Having revived the whodunnit, Johnson’s next project, the Natasha Lyonne-starring crime-comedy TV series Poker Face, represents his attempt to bring back a ‘crime-of-the-week’ format that has been driven out of fashion by the big-arc shows favoured by streaming. “The whole notion goes back to the type of TV I watched when I was a kid,” he explains. “Magnum, P.I., The Rockford Files, Quantum Leap… They told a whole story in one hour. I wanted to do a very well-done version of that with Natasha at the centre of it, and because of the nature of the show, every episode is set in a very different world. But it was crazy the amount of pushback we got — ‘Yes, but what’s going to be the arc over the entire season?’ People forget that for years and years, that wasn’t how TV worked.”
The time is ripe, he believes, for a turn back in that direction. “I feel like there’s a real thirst. You see it in terms of young people being turned on by sitcoms; by the fact Friends is so popular again.”
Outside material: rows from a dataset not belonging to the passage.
DFT results

1. Ta2NbVO10 in Pm, +3% uniaxial strain along [100]: PBE energy relative to the unstrained cell 5.372 meV/atom, uniaxial stress, positive in tension 3.946 GPa
2. trigonal Ga₃InN₃Sb in P3m1, trigonal: rVV10 density of states within about 0.2 eV of the Fermi level 0.138 states/eV per atom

Computed values

[r2SCAN meta-GGA] La4Zn2N (space group Fd-3m), neutral V_N: vacancy-induced Δμ_tot = -0.52 Bohr magnetons
[r2SCAN meta-GGA] orthorhombic LaLuO3, neutral V_Lu: vacancy-induced Δμ_tot = 1 Bohr magnetons
[r2SCAN meta-GGA] Y3Ag4Al4 (space group Immm), neutral Y vacancy: vacancy-induced Δμ_tot = 0.00 Bohr magnetons
[r2SCAN+rVV10] Ag2MgGeTe4 (space group I-4), neutral Ag vacancy: vacancy-induced Δμ_tot = 0.00 Bohr magnetons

{"formula": "Ti2TaSi4Ge2", "sg": "C2", "xc": "PBEsol", "density of states N(E) averaged over approximately EF ± 0.4 eV [states/eV per atom]": 0.322, "isotropic shear modulus μ (Hill approximation) [GPa]": 131.3, "E_VRH [GPa]": 309.0, "highest Γ-point phonon frequency of the simulation cell [cm⁻¹]": 385.3, "mixing enthalpy with respect to C222 Ti2TaGe6 and C222 Ti2TaSi6 [meV/atom]": 14.06, "Poisson's ratio (Voigt–Reuss–Hill average)": 0.177}
{"formula": "Zr3Ti2TaN6", "sg": "C2/m", "case": "O substitutional on N (ON) (site 2 of 2), site fraction 1/18", "xc": "r²SCAN", "density of states N(E) averaged over approximately EF ± 0.4 eV [states/eV per atom]": 0.384}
Within rev-vdW-DF2 on r²SCAN+rVV10 geometries, Ir adatom on free-standing DV-graphene with 4 rim C atoms exchanged for O (remark: the same calculation in r2SCAN+rVV10 missed its lab check; a lower state that displaces an atom of the sheet isn't counted) is found to have a binding energy (at its deepest site, against the free atom, positive if bound) of 2.99 eV and an energy relative to an adatom on the pristine sheet (at its deepest site) of -1.49 eV.
Within RPBE, pseudomorphic Ru/Ni(100) (remark: the same calculation in r2SCAN+rVV10 missed its lab check on wetting; the program warned about an electronic state) is found to have an energy per atom to bury the first monolayer under the substrate's top layer of -0.12 eV.
Within r2SCAN, a Ga atom (bonded to 5 O at 1.84 to 2.14 Å) in a-InGaO (In:Ga = 1:1) (quenched sample no. 4, free of defects) (remark: such values missed their lab check; a learned potential made the glass) is found to have a quadrupole coupling C_Q of ⁷¹Ga of -12.9 MHz and a field-gradient asymmetry η of 0.26.
carbon replacing one titanium atom 1.3 Å below the silicon-terminated (021) face of C49-TiSi2 (axes a < c < b, C relaxes off the site) was studied in r²SCAN+rVV10 on rescaled rev-vdW-DF2 geometries (remark: the same calculation in rev-vdW-DF2 missed its lab check on pure metals; the real surface would probably be partly covered by its own adatoms), where its substitution energy (C taken from gaseous CH4 minus 2 H2, Ti returned to solid Ti) equals 5.15 eV and its segregation energy (from the like site 4.5 Å deep, negative if this site is favored) equals -0.77 eV.
rs-MgO (stress-free, space group Fm-3m, pseudocubic axes a ≤ b ≤ c) was studied in LDA (remark: the same calculation in r2SCAN+rVV10 missed its lab check), where its soft-mode frequency along a equals 414 cm-1, its soft-mode frequency along b equals 414 cm-1, its soft-mode frequency along c equals 414 cm-1, its soft-mode share of the ionic permittivity along a equals 1, its soft-mode share of the ionic permittivity along b equals 1 and its soft-mode share of the ionic permittivity along c equals 1.
Within B2GP-PLYP-D3(BJ)//ωB97X-D3(BJ), the gas-phase ion-pair formation e⁻ + Ir(cod) → Ir⁻ + cod⁺ + e⁻ (cod: 1,5-cyclooctadiene) (remark: not checked against measurements) is found to have a thermochemical threshold energy at 0 K of 10.54 eV.
Within r²SCAN+rVV10, a free-standing (011) film of 8 cation layers cut from polar orthorhombic (Pca21) HfO2 (polar axis c, with 2 × (O replaced by 2 F) on each face per 37 Å² cell) (remark: not checked against measurements) is found to have an effective coordination number in cation layer 1 (counted from the polarization's positive face) of 5.6, an effective coordination number in cation layer 2 (counted from the polarization's positive face) of 6.9, an effective coordination number in cation layer 3 (counted from the polarization's positive face) of 6.5, an effective coordination number in cation layer 4 (counted from the polarization's positive face) of 6.5, an effective coordination number in cation layer 5 (counted from the polarization's positive face) of 6.5 and an effective coordination number in cation layer 6 (counted from the polarization's positive face) of 6.6.
Within optB88-vdW//rev-vdW-DF2, Si-terminated CoSi2(111) with an adlayer of SiCl (slab cell with a surface area of 1.12 nm²) (remark: not checked against measurements; the surface itself rearranges) is found to have a mean formation energy per adsorbate (11.7 per nm², against SiH4(g), HCl(g) and H2(g)) of -0.76 eV.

First-principles data

lead ruthenium oxide (PbRu₃O₈) (#65), -0.5% biaxial strain parallel to (001)
functional: GFN1-xTB (tight binding)
energy relative to the unstrained structure: 0.072 meV/atom
mean biaxial stress (tension positive): -0.640 GPa

gallium aluminum arsenide (GaAlAs₂) (#156), -1.5% biaxial strain parallel to (0001)
functional: GFN1-xTB (tight binding)
energy relative to the unstrained structure: 4.456 meV/atom
mean biaxial stress (tension positive): -2.135 GPa

Al2PSb (R3m), -0.5% biaxial strain in the (10-10) plane
functional: PET-OMAD-S (machine-learned potential)
energy relative to the unstrained structure: 0.447 meV/atom
mean biaxial stress (tension positive): -0.589 GPa

GeSi₆Sn (#6), +0.75% [010] uniaxial strain
functional: DFT (PBEsol)
energy relative to the unstrained structure: 0.518 meV/atom
uniaxial stress (+ tensile, − compressive): 1.016 GPa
Calculated properties

According to r2SCAN, one excess Bi atom in organosilicate low-k dielectric (SiCOH) with 1/4 of bridges as CH$_2$ (E$_F$ halfway between the valence and conduction band edges) (remark: not checked against measurements; the glass is a bond-switching model) has an energetically favored charge state of 0.00 e.

According to HSE06 on r2SCAN geometries, Al on Si's site at the Lomer edge dislocation in Si (elemental silicon) (Fd-3m, cubic) (Burgers vector 1/2⟨110⟩, line along ⟨110⟩, glide plane (001), core structure: 5/7 ring, one defect per 15.4 Å of line) (remark: not checked against measurements; the crystal between the cell's cores is strongly sheared) has a stable q (core site, E$_F$ − E$_V$ = E$_g$/2) of -1 e and a ground-state charge of the defect in bulk material away from the dislocation, E$_F$ at the middle of the band gap of -1 e.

Simulation summary

* reaction Mo(CH2CHCH2)Cp(CO)2* → Mo(CH2CHCH)Cp(CO)2* + H* on Mo(110) precovered with 1.7 (Cp) per nm², 1.75 nm² cell: harmonic transition-state theory on RPBE//rev-vdW-DF2 (remark: an adsorbed state may be short-lived; no saddle, as the path falls straight to the products; may be too fast, as any rise to the separated fragments isn't counted) log10 k$_{f}$(200 °C) in s⁻¹ 13.0, log10 k$_{f}$(300 °C) in s⁻¹ 13.1, log10 k$_{f}$(400 °C) in s⁻¹ 13.1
First-principles data

HSE06 predicts that B3 beryllium telluride has a calculated minimum vertical band gap of 4.469 eV and a hole effective mass (harmonic mean over directions) of 0.275 mₑ. When it is measured, the smallest direct gap is 4.2 eV. rigid-ion Morse (force field) predicts that Ba2SrSn2O7 (space group I4/mmm, tetragonal) (at 15 GPa) has a V/N of 13.7 Å³ per atom. PBEsol predicts that LaYCu2Ni2 (space group P-3m1, trigonal) has a V/N of 18.1 Å³ per atom. PBEsol predicts that Rb4CuAu3O8 (space group Cm, monoclinic) (at 2 GPa) (remark: doubtful) has a hole effective mass (harmonic mean over directions) of 2.219 mₑ.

Simulation summary

## SnGe in P21/m, no. 11, (100) face
r²SCAN results
surface energy: 0.84 J m⁻²

## CuIn2Si2N5 in Cmc21, no. 36
r2SCAN+rVV10 results
V/N: 12.3 Å³ per atom

## Na3AgPd2Te4 in Pmn21, no. 31
an optimally tuned hybrid (PBE-based) results
tuned SR EXX fraction: 31.4 %
position variance ⟨r²⟩ − ⟨r⟩² of the tuning Wannier function: 3.21 Å²

## NaRuO2F2 in P-421m
HSE results
calculated direct band gap: 1.64 eV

TlNbO₃ in R3̄ was studied in DFT-PBEsol, where its formation energy from the elements equals -2.2 eV/atom.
Computed values

We ran B3LYP on Ta4AlC3 MAX phase and found that its c33 is 434 GPa, its c44 is 125 GPa and its c66 is 162 GPa.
Ga2Al6N6AsP (space group Cm) / r2SCAN / average distance d_avg from As to the 4 nearest atoms 2.292 Å / average distance d_avg from P to the 4 nearest atoms 2.253 Å
Ga6PSb3As2 (space group C2, no. 5) / HSE06 / average distance d_avg from As to the 4 nearest atoms 2.507 Å / average distance d_avg from Sb to the 4 nearest atoms 2.615 Å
Computed values

| compound | space group | case | functional | remark | result |
|---|---|---|---|---|---|
| MgCd₂Hg₂S₅ | No. 119 | Al(Mg) center, site fraction 1/5 | DFT-LDA | doubtful: it includes the strain energy of another functional's geometry | substitution energy 1.11 eV |
| Zr₂PtNi₂ | No. 127 | Au(Pt) center, site fraction 1/6 | HSE06 hybrid DFT | - | substitution energy 0.92 eV |
| Cu₃In | No. 139 | Au(Cu) center (site 2 of 2), site fraction 1/24 | SOGGA | - | density of states within about 0.4 eV of the Fermi level 0.281 states/eV per atom |
| V7Ge | Pm-3 | Si substituting for Ge, 1 in 4 | MS-PBEl | doubtful: it includes the strain energy of another functional's geometry | substitution energy -0.14 eV |
| MgPtPdAu | Pmmm | - | HISS | - | density of states within about 0.4 eV of the Fermi level 0.332 states/eV per atom |
| Ag₄Al₅ | No. 2 | - | GGA-PBEsol | - | density of states within about 0.2 eV of the Fermi level 0.296 states/eV per atom; shear modulus (Hill average) 32.02 GPa; Young's modulus (Hill average) 86.89 GPa; Poisson's ratio (Hill average) 0.357; longitudinal speed of sound in a polycrystal 4.718 km/s; transverse speed of sound in a polycrystal 2.227 km/s |
| InGa₄Al₃N₈ | No. 8 | neutral Al(Ga) center (site 4 of 4), 32-site supercell | HSE06 hybrid DFT | - | mean outward shift of the defect site's first shell of neighbours -0.046 Å; largest shift of a host atom 0.051 Å |
| rock-salt GaTe | Fm-3m | Sn substituting for Ga, 1 in 27 | optB86b-vdW | doubtful | density of states within about 0.4 eV of the Fermi level 0.488 states/eV per atom |
| (101̄0)-oriented UPdSn surface | No. 194 | d_slab = 12.8 Å | GGA-PBEsol | - | net magnetic moment 0.92 μB per atom |
| Ta₂NbGa₂ | No. 127 | - | DFT-LDA | doubtful: it includes the strain energy of another functional's geometry | formation energy -0.30 eV per atom |
| Ni4Au2Cu3 | C2/m | - | r2SCAN meta-GGA | - | mean distance from Cu to its 12 nearest neighbours 2.593 Å |
| NaGeP | P3m1 | - | HSEsol | - | theoretical widest gap near the Fermi level 1.163 eV; theoretical gap between filled and empty levels 1.163 eV |
| SrScCuTe₃ | No. 63 | neutral V(Cu) center, 36 atoms per supercell, pure elements as reference | HSE06 hybrid DFT | doubtful: it includes the strain energy of another functional's geometry | formation energy 0.96 eV |
| In3Ga3Al2As8 | R3m | neutral Al-on-In antisite (site 1 of 3), 64-atom cell | DFT-LDA | - | theoretical gap between filled and empty levels 0.000 eV |
| NiAl | No. 141 | Ga(Al) center, site fraction 1/18 | DFT-LDA | - | density of states within about 0.4 eV of the Fermi level 0.276 states/eV per atom |
| Mn₃FeIr₁₂ | No. 229 | - | SevenNet-0 (machine-learned potential) | - | formation energy -0.12 eV per atom |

Calculated properties

- a-InGaO (In:Ga = 2:1), O atom (bonded to 3 Ga at 1.90 to 1.97 Å), pristine, quenched model 2: LAK on r2SCAN geometries (remark: such values missed their lab check; a learned potential made the glass) ¹⁷O quadrupole coupling constant (C_Q) 4.77 MHz
- non-crystalline Si₃N₄ with 4.3 surface NH₂ and 4.3 surface NH per square nanometer, reaction [C6H4N3]* + Hf(NMe2)4 → NMe2* + [C6H4N3]Hf(NMe2)3 (Hf(NMe2)4 = tetrakis(dimethylamido)hafnium) at a full inhibitor layer of benzotriazole (bound by benzotriazole + NH2* → C6H4N3* + NH3; 3.4 per nm²), less one molecule per cell,, simulation cell cross-section 1.16 nm²: rev-vdW-DF2//r2SCAN+rVV10 (remark: not checked against measurements; its edge-sharing tetrahedra may be unusually reactive; one patch of a glass that a learned potential made; the slab has a lower form) ΔE, separated reactants → adsorbed products -1.42 eV, energy of the separated products relative to the separated reactants -0.70 eV
- splitting of SiH₂OC(CH₃)(CHC(CH₃)(O))* on Co(0001) into co-product adsorbates acetylacetonate (acac*) and SiH₂*, acac: acetylacetonate: r2SCAN+rVV10//rev-vdW-DF2 (remark: not checked against measurements) surface reaction energy ΔE, each adsorbate in its own cell 0.24 eV
- reaction N2H4* → 2 NH2* on Ru(0001) precovered with 0.6 cymene per nm², 1.59 nm² cell, cymene: p-cymene: harmonic transition-state theory on r2SCAN+rVV10//rev-vdW-DF2 (remark: the same calculation in rev-vdW-DF2 missed its lab check on clean surfaces' barriers) log10 of the forward rate coefficient in s⁻¹ at 200 °C 9.6, log10 of the forward rate coefficient in s⁻¹ at 300 °C 10.2, log10 of the forward rate coefficient in s⁻¹ at 400 °C 10.7, log10 kb (s⁻¹ per site, unit coverages) at 300 °C -7.0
crystal & symmetry & case & lab value & method & remark & theoretical VBM–CBM gap [eV] \\
\hline
SnSi$_6$Ge$_7$ & R3 & +1.6% biaxial strain parallel to (0001) & - & PBE0@PBE & - & 1.44 \\
BaPbLaPO6 & F-43m & +3% biaxial strain in the (001) plane, other dimensions held & - & HSE06@PBE & - & 4.20 \\
Ga$_2$Al$_2$NAs$_3$ & R3m & - & - & HSE & - & 0.00 \\
WMoS$_2$Se$_2$ & P$\bar{6}$m2 & P = 2 GPa & WMoS2Se2 (alloy, P63/mmc): optical gap = 1.74 eV (nanostructure, UV-Vis absorbance) & optB88-vdW & - & 0.48 \\
La2NiSiS6 & P4/mmm & at 5 GPa & - & GGA-PBE & - & 0.00 \\
SrMn$_2$BiO$_6$ & I4mm & - & - & HSE & - & 0.00 \\
Ta$_2$O$_5$ (tantalum pentoxide) & Pbam & - & Ta2O5 (phase not stated): band gap = 3.9 eV & r²SCAN & - & 3.43 \\
GeSSe & - & two-dimensional structure, +1% in-plane biaxial strain & - & GGA-PBEsol & doubtful: the gap is so narrow that the bands may be crossed or inverted & 0.14 \\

Back on the big screen, with Johnson confirming his mooted return to Star Wars is firmly on the back burner (“Kathy Kennedy and I still talk about it, so it’s something I hope to do some day”), his focus is very much on the third Benoit Blanc story. “I’m just starting to have ideas,” he says, keeping things enticingly vague. “I have a general thing where I’m like, ‘I think it seems most interesting to pull it in this direction for the third one…’ But there’s many a slip between the cup and the lip. I still have a long way to go.”